REMcG
2-25-00
We want to have the HDF-5 DTD provide the ability to include data from the HDF-5 file in the XML. Scalars and strings are simple to support. We need to consider what we would like to do with structured data, including multidimensional arrays and tables (compound data types). To help this consideration, we are looking at existing proposals which we can borrow from or reuse.
The Astronomy community has been developing standards for exchanging information about datasets with XML. This is a broad activity, but one part of it has concerned the delivery of data via XML, especially tables. There is a pretty good page on this overall activity at the ADC (http://pioneer.gsfc.nasa.gov/public/xml/) and our local effort (Astronomy Markup Language) is at: http://monet.astro.uiuc.edu/~dguillau/these/.
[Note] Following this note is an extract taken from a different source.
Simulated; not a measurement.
{"material": "amorphous Zr₅₄Y₃₂Hf₁₄ oxide", "family": "amorphous high-κ oxides", "design": {"base": "Zr", "second": "Hf", "second_percent": 14, "third": "Y", "third_percent": 32, "fourth": null, "fourth_percent": 0, "nitrogen": 0}, "nominal_atomic_percent": {"Hf": 4.93, "O": 64.79, "Y": 11.27, "Zr": 19.01}, "method": "One cell of this glass, which learned potentials quenched from the melt and DFT then relaxed. One cell's values scatter about the glass's. Springs kept the hot anions from pairing. So fast a quench leaves more disorder than a real glass has, and the composition may really crystallise or unmix. VASP then calculated the cells in r²SCAN+rVV10 at one k-point, without spin. A cell counts as relaxed if no force is over 0.15 eV/Å. A learned potential proposes how the ions follow a strain or a field, and directions in which it slides are pinned. That can leave one cell's modulus a fifth too high. The moduli are Voigt's averages, an upper bound. Neighbours are counted within 1.32 times the cation's usual distance to its three nearest anions, and their means are over the cations. The mean bond length averages each kind of bond's median. The formation energy is from the elements' crystals and molecules, whose runs had their own cutoff and k-meshes, with no correction. The electrons' responses are plain r²SCAN's. The spectrum is of independent electrons on a finer mesh, with the empty bands raised by HSE06's shift. Tauc's line is fitted where α is 30,000 to 200,000 per cm, and no gap is given where it ends well below the cells' lowest transitions. The index is at 633 nm, from ε∞ in a finite field, with that spectrum's dispersion.", "check_against_measurements": {"summary": "Against measurements on dense films and bulk glasses of oxides and oxynitrides, this method's mean error, and its root-mean-square error in a change, were: density 1% low and 5% (45 cases); Young's modulus 18% low and 21% (29 cases); index 1% high and 3% (34 cases); dielectric constant κ 3% low and 37% (76 cases); Tauc gap 13% low and 23% (31 cases, and 1 with no value). Over amorphous materials of all sorts, they were 1% high and 2% for 50 bond lengths, and 1% high and 13% for 53 coordination numbers. No formation energy or thermal conductivity was compared.", "properties": {"density": {"bar": "met", "least_change_taken_as_resolved": "12%"}, "Young's modulus": {"bar": "missed, with an error in a change of 21% (23% among films), against a bar of 11% and 64% for predicting no change", "least_change_taken_as_resolved": "26%"}, "refractive index": {"bar": "missed, with an error in a change of 4.1% among films, against a bar of 3.5% and 19% for predicting no change", "least_change_taken_as_resolved": "7%"}, "dielectric constant κ": {"bar": "missed, with an error in a change of 37% (45% among films), against a bar of 15% and 90% for predicting no change", "least_change_taken_as_resolved": "57%"}, "Tauc gap": {"bar": "missed, with an error in a change of 23%, against a bar of 9% and 39% for predicting no change", "least_change_taken_as_resolved": "26%"}, "mean bond length": {"bar": "missed, with an error in a change of 2.7% among films, against a bar of 2% and 22% for predicting no change", "least_change_taken_as_resolved": "4%"}, "mean coordination number": {"bar": "missed, with an error in a change of 13% (15% among films), against a bar of 10% and 69% for predicting no change", "least_change_taken_as_resolved": "17%"}}}, "known_limit": "In the comparison with measurements, five of nine films with much La or Zr had a calculated κ of 1.6 to 1.8 times the measured one, though two of LaLuO₃ had a third too little. So a rise in κ that comes from adding either may not be real.", "atoms_in_the_cell": {"Hf": 5, "O": 66, "Y": 12, "Zr": 19}, "density_g_per_cm3": 5.809, "youngs_modulus_gpa": 126.097, "mean_coordination": 6.278, "mean_bond_length_angstrom": 2.184, "formation_energy_ev_per_atom": -3.716, "static_dielectric_constant": 20.844, "refractive_index": 2.088, "tauc_gap_ev": 5.118, "bulk_modulus_gpa": 111.163, "shear_modulus_gpa": 48.094, "electronic_dielectric_constant": 4.22, "hse06_gap_between_levels_at_gamma_ev": 5.077, "failures": [], "structure_from_the_learned_potential": {"cubic_cell_side_angstrom": 11.082, "positions_angstrom": {"Hf": [[7.816, 0.614, 1.92], [5.414, 3.701, 7.525], [5.103, 6.62, 10.335], [2.198, 6.601, 4.809], [4.373, 6.795, 7.511]], "O": [[7.114, 4.302, 8.745], [0.535, 0.589, 2.753], [3.658, 7.676, 9.196], [3.412, 8.798, 2.299], [2.235, 8.577, 4.789], [6.582, 1.025, 0.175], [1.805, 3.168, 0.817], [9.778, 5.675, 7.654], [3.868, 2.353, 10.539], [9.032, 2.199, 2.13], [9.268, 7.309, 9.921], [2.729, 6.238, 6.665], [1.491, 11.051, 5.584], [2.595, 4.392, 4.537], [9.568, 2.827, 7.446], [1.532, 9.235, 7.59], [0.602, 2.703, 5.55], [9.474, 5.473, 1.55], [3.29, 1.216, 1.856], [3.582, 2.905, 8.021], [4.717, 8.566, 6.613], [5.173, 8.142, 0.511], [7.155, 8.902, 4.674], [1.692, 7.615, 0.21], [6.251, 1.408, 3.18], [5.464, 5.384, 6.228], [7.003, 6.11, 10.847], [0.046, 1.407, 10.984], [8.488, 1.084, 8.979], [3.891, 0.392, 6.933], [9.529, 4.051, 4.96], [9.325, 3.255, 10.173], [10.314, 8.886, 5.009], [10.73, 0.092, 8.256], [1.393, 6.382, 2.858], [4.41, 10.307, 4.395], [6.509, 10.045, 1.864], [7.843, 6.912, 6.771], [6.063, 1.957, 8.512], [1.686, 10.397, 0.814], [7.365, 7.391, 2.388], [3.746, 5.629, 0.377], [0.313, 6.046, 5.543], [9.138, 10.602, 3.012], [9.463, 0.635, 5.786], [0.322, 3.496, 2.936], [3.11, 1.561, 4.239], [10.969, 9.187, 10.538], [4.113, 3.806, 2.557], [2.164, 0.659, 9.285], [6.22, 7.145, 8.583], [6.574, 4.878, 3.473], [4.074, 6.567, 3.741], [9.309, 9.028, 7.367], [7.114, 3.112, 6.281], [0.884, 3.371, 8.376], [6.804, 3.674, 0.673], [9.02, 6.708, 4.457], [10.281, 8.352, 1.914], [4.25, 10.536, 10.198], [4.691, 2.911, 5.637], [7.008, 9.647, 9.276], [4.463, 5.132, 8.846], [8.923, 10.75, 0.416], [6.625, 0.182, 6.218], [0.48, 5.296, 10.797]], "Y": [[5.471, 8.598, 3.156], [2.104, 9.291, 9.84], [9.218, 9.875, 9.441], [7.657, 5.083, 5.389], [10.578, 5.423, 3.534], [5.13, 2.354, 1.341], [10.23, 1.839, 3.992], [2.545, 4.282, 9.959], [10.625, 3.491, 0.836], [2.501, 2.117, 6.252], [6.865, 9.02, 6.914], [2.468, 10.604, 3.181]], "Zr": [[8.74, 8.595, 3.495], [4.641, 4.646, 4.309], [9.811, 7.307, 6.294], [10.583, 1.935, 9.039], [2.106, 1.195, 0.179], [7.44, 2.673, 10.062], [8.005, 1.501, 7.002], [10.857, 4.127, 6.7], [5.985, 9.921, 10.95], [7.467, 5.508, 1.641], [2.876, 7.033, 1.656], [4.168, 1.077, 8.899], [10.695, 10.329, 1.314], [10.864, 10.356, 6.416], [10.753, 7.089, 0.193], [2.974, 9.687, 6.299], [2.303, 2.939, 2.947], [5.261, 0.96, 4.883], [8.005, 6.155, 8.844]]}}, "structure_relaxed_by_dft": {"cubic_cell_side_angstrom": 11.072, "positions_angstrom": {"Hf": [[7.8, 0.611, 1.939], [5.407, 3.694, 7.521], [5.106, 6.625, 10.315], [2.19, 6.582, 4.799], [4.365, 6.776, 7.495]], "O": [[7.115, 4.292, 8.726], [0.585, 0.701, 2.717], [3.66, 7.673, 9.182], [3.423, 8.799, 2.306], [2.224, 8.562, 4.774], [6.579, 1.018, 0.201], [1.794, 3.149, 0.819], [9.762, 5.657, 7.63], [3.872, 2.345, 10.549], [9.004, 2.216, 2.101], [9.272, 7.323, 9.9], [2.713, 6.221, 6.661], [1.49, 11.04, 5.575], [2.576, 4.406, 4.525], [9.566, 2.814, 7.42], [1.53, 9.205, 7.573], [0.614, 2.707, 5.497], [9.464, 5.481, 1.53], [3.307, 1.194, 1.869], [3.582, 2.895, 8.04], [4.712, 8.538, 6.58], [5.163, 8.127, 0.521], [7.166, 8.9, 4.689], [1.705, 7.609, 0.204], [6.245, 1.401, 3.195], [5.457, 5.378, 6.222], [7.013, 6.115, 10.826], [0.029, 1.361, 10.974], [8.491, 1.075, 8.977], [3.895, 0.384, 6.94], [9.516, 4.041, 4.936], [9.323, 3.253, 10.149], [10.3, 8.879, 4.982], [10.727, 0.092, 8.234], [1.393, 6.393, 2.841], [4.397, 10.298, 4.416], [6.535, 10.012, 1.904], [7.836, 6.902, 6.768], [6.062, 1.951, 8.515], [1.693, 10.368, 0.841], [7.349, 7.378, 2.397], [3.759, 5.619, 0.37], [0.306, 6.045, 5.526], [9.176, 10.631, 3.013], [9.45, 0.646, 5.768], [0.3, 3.527, 2.92], [3.12, 1.557, 4.264], [10.967, 9.197, 10.533], [4.069, 3.786, 2.56], [2.161, 0.649, 9.286], [6.212, 7.13, 8.56], [6.561, 4.859, 3.468], [4.077, 6.558, 3.74], [9.295, 9.038, 7.342], [7.091, 3.089, 6.256], [0.898, 3.342, 8.331], [6.779, 3.681, 0.658], [9.003, 6.707, 4.45], [10.27, 8.362, 1.908], [4.256, 10.531, 10.215], [4.666, 2.917, 5.654], [6.993, 9.634, 9.274], [4.467, 5.124, 8.838], [8.886, 10.719, 0.418], [6.616, 0.177, 6.224], [0.491, 5.294, 10.782]], "Y": [[5.46, 8.579, 3.205], [2.111, 9.278, 9.824], [9.212, 9.863, 9.432], [7.648, 5.071, 5.383], [10.564, 5.444, 3.51], [5.122, 2.355, 1.356], [10.195, 1.87, 3.981], [2.554, 4.276, 9.961], [10.614, 3.487, 0.827], [2.472, 2.1, 6.285], [6.854, 9.014, 6.926], [2.467, 10.593, 3.185]], "Zr": [[8.734, 8.608, 3.477], [4.627, 4.628, 4.299], [9.793, 7.305, 6.283], [10.581, 1.924, 9.023], [2.113, 1.178, 0.199], [7.434, 2.671, 10.059], [7.995, 1.493, 7.003], [10.846, 4.122, 6.674], [5.997, 9.911, 10.972], [7.456, 5.508, 1.632], [2.899, 7.034, 1.651], [4.173, 1.071, 8.904], [10.689, 10.366, 1.299], [10.841, 10.35, 6.389], [10.753, 7.103, 0.197], [2.972, 9.668, 6.28], [2.26, 2.902, 2.971], [5.242, 0.971, 4.904], [8.007, 6.148, 8.836]]}}, "run_times": ["melt and quench on the learned potential PET-MAD-S 1.6 (with VASP's single points, to correct its pressure), 6 runs (97 to 102 atoms): 4,408 to 6,354 s each on 4 vCPUs (Intel Xeon).", "r²SCAN+rVV10 relaxation in VASP, 6 runs (97 to 102 atoms): 317 to 884 s each on 16 vCPUs (AMD EPYC, Intel Xeon).", "r²SCAN response to a field in VASP, 4 runs (97 to 102 atoms): 1,753 to 2,765 s each on 16 vCPUs (AMD EPYC).", "r²SCAN+rVV10 force constants in VASP, 4 runs (97 to 102 atoms): 648 to 964 s each on 16 vCPUs (AMD EPYC).", "r²SCAN+rVV10 elastic constants in VASP, 6 runs (97 to 102 atoms): 787 to 1,840 s each on 16 vCPUs (AMD EPYC).", "HSE06 levels in VASP, 4 runs (97 to 102 atoms): 309 to 477 s each on 16 vCPUs (AMD EPYC).", "r²SCAN optical spectrum in VASP, 4 runs (97 to 102 atoms): 639 to 1,169 s each on 16 vCPUs (AMD EPYC, Intel Xeon)."]}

We have already noted one of these proposals, XSIL. This note calls attention to a second proposal, from Ed Shaya of NASA Goddard Astrophysical Data Center, which he calls XDF (eXtensible Data Format). From what I read, this seems to be a superset of what XSIL does, in the sense that you can express everything in XSIL as a special case of XDF. I think XDF includes much of what we need for HDF. (XDF seems to have considerable support among data centers and seems to be 'blessed' as a good thing by Damien Guillaume of Project 30.)
My proposal is that we examine XDF as a good example. We may want to:
XDF will look extremely familiar. The white paper discusses a general model of data that is extremely similar to HDF-5 and other contemporary models. I have not made a detailed mapping, but it seems clear that there is a substantial overlap between the data objects in HDF 5 and XDF's objects, even without extensions to XDF.
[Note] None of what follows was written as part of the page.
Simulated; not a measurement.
{"property": "adsorption energy", "adsorbate": "SiMe(NMe2)3", "adsorbate_name": "tris(dimethylamino)(methyl)silane", "adsorbate_formula": "C7H21N3Si", "surface": "bare Cu(111)", "series": ["Adsorption of SiMe(NMe2)3 on the metals, nitrides and oxides that meet in selective deposition, changing the surface"], "definition": "The energy of the slab with one adsorbate, less those of the relaxed clean slab and the free adsorbate, so that a negative one means binding. It has no zero-point, thermal or spin–orbit term.", "method": "Plane-wave PAW DFT, with a dipole correction and Gaussian smearing of 0.2 eV, extrapolated to none. r²SCAN+rVV10 relaxed the slabs at a cutoff of 570 eV with a shifted 2×2 mesh, and their energies are single points with a shifted 4×4 mesh. rev-vdW-DF2 and vdW-DF2 each relaxed the lowest structure and its references again, with no search of its own (so a looser form may be lower in it) and with the slab scaled to its own lattice, at 510 eV (570 for vdW-DF2). The free adsorbate is in a box, at Γ with 0.01 eV of smearing, relaxed from a conformer that the learned potential OrbMol chose. The DFT code's cutoffs are the middle of a smooth edge, and its single points have its search for lower electronic states. The slab's runs have no spin.", "slab": "The slab was cut from the bulk crystal, with 4 atomic layers. The lowest 2 are held at the bulk's places. Its cell has 64 Cu, and one adsorbate on one side, which is 1.14 per nm².", "search": "The learned potential PET-MAD with D3 and another learned potential proposed poses from 240 starts and 48 further moves. DFT took a few steps in 10 trials, and went on to relax 4. The search was for the whole molecule, and didn't look for its reactions, whose products may lie much lower. Starts were put in contact, so a barrier may lie between the gas and a structure here.", "known_errors": "Against 16 measured energies of NH₃ and small organic molecules on Cu, Ag, Au and Pt, r²SCAN+rVV10 failed our check. It missed them by 0.22 eV on average (31% of their mean), always binding too strongly, and changes between like cases by 0.22 eV (42%). The other methods' errors in the energies were 11% in rev-vdW-DF2, 34% in vdW-DF2 and 55% in RPBE (4 cases). None of those adsorbates had Si. Against the RPA on its own structures, on Cu, Ru, Mo and TiN, r²SCAN+rVV10 bound molecules more strongly by 0.42 eV on average (44%, in 38 cases), and atoms and radicals by 0.45 eV (12%, in 17). rev-vdW-DF2 did so by 21% and 13%. In 70 random cases, two searches that were at least as thorough as this one differed by over 0.05 eV in five (by up to 1.2 eV, or about 50%), and in a sixth only one of them found a minimum with the molecule whole. So a lower structure is missed in a few per cent or more. In 25 cases, 1.3 to 2 times the area moved the energy by 0.02 eV on average (1%), and 0.19 at most. On ten metallic faces two more held layers moved CO's and O's energies by 0.06 eV on average (2%), and by 0.13 at most.", "adsorption_energy_eV": {"r²SCAN+rVV10": -1.0, "rev-vdW-DF2": -0.66, "vdW-DF2": -0.58}, "agreement": "The 3 functionals agree on the sign. They span 0.42 eV, or 42% of r²SCAN+rVV10's value.", "log10_of_the_desorption_rate_per_s": {"about": "Only an estimate, which takes the binding energy for the barrier. Its prefactor of 1e16 per second is assumed, and could be off by two or three powers of ten. Each 0.1 eV of error in the energy is about another, and r²SCAN+rVV10 mostly binds too strongly, so the true rate is probably higher, and may lie outside the range. A reaction may come first.", "150 °C": {"r²SCAN+rVV10": 4, "range_over_the_functionals": [4, 9]}, "300 °C": {"r²SCAN+rVV10": 7, "range_over_the_functionals": [7, 11]}}, "in_r²SCAN+rVV10": {"geometry": {"about": "A bond here is a distance within 0.4 Å of the sum of two covalent radii, or 0.3 Å with H.", "binding": "2 of its N are each bonded to 1 Cu of the surface.", "bonds_to_the_surface": {"adsorbate N (which had bonds to 2 C and 1 Si) to surface Cu": {"ang": [2.33, 2.34], "bond_index_ICOBI": [0.13, 0.12]}}, "height_of_its_lowest_N_over_the_outermost_Cu_ang": 2.52, "its_most_changed_bonds_free_and_adsorbed_ang": {"Si–N": [[1.722, 1.784], [1.722, 1.782], [1.722, 1.731]], "C–N": [[1.447, 1.481], [1.447, 1.481], [1.445, 1.476], [1.445, 1.476]], "C–H": [[1.102, 1.086], [1.09, 1.102], [1.102, 1.09], [1.101, 1.091]]}, "largest_move_in_the_slab_but_for_H_ang": {"Cu": 0.21}, "shortest_distance_to_its_periodic_images_ang": 3.03}, "parts_of_the_energy_eV": {"straining_the_slab": 0.2, "straining_the_adsorbate": 0.74, "between_its_periodic_images_without_the_slab": -0.03, "joining_the_two_in_those_shapes": -1.91}, "rVV10's_term_within_the_whole_eV": -0.88, "bader_charges_e": {"net_on_the_adsorbate's_atoms": 0.01, "at_its_closest_bonds_before_and_after": {"adsorbate N (which had bonds to 2 C and 1 Si)": [-1.53, -1.44], "surface Cu": [-0.03, 0.12]}}, "dipole_of_the_free_adsorbate_debye": 0.25, "work_function_clean_and_covered_eV": [4.93, 2.87], "d_band_centre_of_the_clean_site_from_the_fermi_level_eV": {"Cu": -2.61}, "other_relaxed_structures": [{"binding": "Its H is near enough to the surface's Cu for a long or partial bond.", "closest_bonds": ["adsorbate H (which had bonds to 1 C) to surface Cu, 2.10 Å"], "energy_from_the_same_zero_eV": -0.96}, {"binding": "Its N is near enough to the surface's Cu for a long or partial bond.", "closest_bonds": ["adsorbate N (which had bonds to 2 C and 1 Si) to surface Cu, 2.71 Å"], "energy_from_the_same_zero_eV": -0.94}], "structure": {"about": "In Å, from the slab's nearest atom, with z along the outward normal.", "cell_ang": [[10.07, 0.0, 0.0], [-5.035, 8.721, 0.0], [0.0, 0.0, 27.0]], "adsorbate": ["Si -0.01 1.63 3.37", "C -0.06 -0.22 3.27", "H -0.11 -0.56 2.22", "H -0.94 -0.62 3.77", "H 0.82 -0.68 3.71", "C -2.64 1.49 2.95", "N -1.46 2.30 2.57", "C -1.78 3.70 2.92", "H -3.53 1.94 2.49", "H -2.55 0.47 2.57", "H -2.78 1.47 4.04", "H -2.65 4.02 2.33", "H -0.97 4.37 2.67", "H -2.04 3.80 3.98", "C 0.03 3.38 5.61", "N 0.01 2.04 5.05", "C 0.02 1.06 6.12", "H -0.85 3.55 6.25", "H 0.92 3.53 6.24", "H 0.03 4.15 4.84", "H 0.01 0.04 5.73", "H 0.91 1.17 6.75", "H -0.86 1.17 6.77", "C 2.60 1.37 2.93", "N 1.46 2.24 2.56", "C 1.85 3.61 2.93", "H 2.73 1.33 4.02", "H 3.51 1.77 2.48", "H 2.46 0.36 2.54", "H 2.11 3.69 3.99", "H 2.74 3.90 2.34", "H 1.07 4.33 2.68"], "nearest_atoms_of_the_slab": ["Cu 0.00 0.00 0.00", "Cu 1.27 2.19 0.24", "Cu -1.27 2.19 0.24", "Cu -2.53 4.40 -0.01", "Cu 2.53 4.39 0.00", "Cu -3.80 2.19 -0.01", "Cu 3.80 2.19 -0.01", "Cu 2.53 -0.01 0.00", "Cu -2.53 0.00 0.00", "Cu 0.00 4.41 0.00", "Cu -1.26 -2.17 0.02", "Cu 1.26 -2.17 0.02", "Cu 5.04 4.38 0.02", "Cu 5.04 0.01 0.02", "Cu -1.26 6.56 0.03", "Cu 1.26 6.56 0.03"]}}, "as_the_other_functionals_relaxed_it": {"rev-vdW-DF2": {"lattice_longer_by_percent": 1.3, "binding": "1 of its N is bonded to 1 Cu of the surface.", "bond_from_its_N_to_Cu_ang": 2.41}, "vdW-DF2": {"lattice_longer_by_percent": 5.4, "binding": "No atom of it is within bonding distance of the surface, and it has no ordinary hydrogen bond.", "distance_from_its_H_to_Cu_ang": 2.61}}, "orbital_levels_from_the_vacuum_eV": {"about": "An empty level within 1.2 eV of the vacuum is left out.", "r²SCAN+rVV10": {"free_adsorbate": {"highest_filled": -4.88}}}, "runs_below": "They are those on the slab with its adsorbate, and any that ran out of memory. The references' had like inputs, and are left out with their warnings. The first steps were stopped after six on purpose, which the DFT code can call a failure.", "run_times": ["relaxations with a learned potential, and not DFT (96 atoms): 46 s on one shared H100.", "search for poses with the learned potential PET-MAD-S 1.6.0 and D3 (96 atoms): 1,984 s on 16 vCPUs (AMD EPYC).", "r²SCAN+rVV10 first steps from several poses in the DFT code, 3 runs (96 atoms): 343 to 879 s each on 8 vCPUs (AMD EPYC).", "r²SCAN+rVV10 relaxation, 4 runs (96 atoms): 67 to 530 s each on 8 vCPUs (AMD EPYC).", "r²SCAN+rVV10 single point, 4 runs (96 atoms): 331 to 675 s each on 16 vCPUs (AMD EPYC).", "rev-vdW-DF2 relaxation (96 atoms): 353 s on 8 vCPUs (AMD EPYC).", "rev-vdW-DF2 single point (96 atoms): 141 s on 16 vCPUs (AMD EPYC).", "vdW-DF2 relaxation (96 atoms): 1,448 s on 8 vCPUs (Intel Xeon).", "vdW-DF2 single point (96 atoms): 148 s on 16 vCPUs (AMD EPYC)."]}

Basically, XDF provides tags for the dimensions of a dataspace, and attributes for data types. It can describe tabular records (compound data types). It has some ideas about including data pointers within this kind of scheme. I.e., you can do a hybrid, putting in tags for rows and columns, but then point to the content of the row in an external location.
XDF is fairly well explained. The main Web page is at:
http://tarantella.gsfc.nasa.gov/xml/
Here are some key documents. In each case, I give the official URL and have made a local copy as well.
The best place to start is the "White Paper":
[http://tarantella.gsfc.nasa.gov/xml/XDFwhite.txt]
[local copy]
The DTD itself is at:
[http://tarantella.gsfc.nasa.gov/xml/XDF_DTD.txt]
[local copy]
(This DTD is, in my opinion, a classic example of how "lots of comments"
does not equal "convey more useful information to the reader".)
An alternative view of the DTD is given in a tree diagram:
[http://tarantella.gsfc.nasa.gov/xml/XDFhtml/DTD-TREE.html]
[local copy]
There is an example XML document, marking up a dataset:
[http://tarantella.gsfc.nasa.gov/xml/XDFhtml/DTD-TREE.html]
[local copy]
Please look at this and think about whether and what we might want to use of it. Also please prepare whatever other ideas you have about marking up data in XML.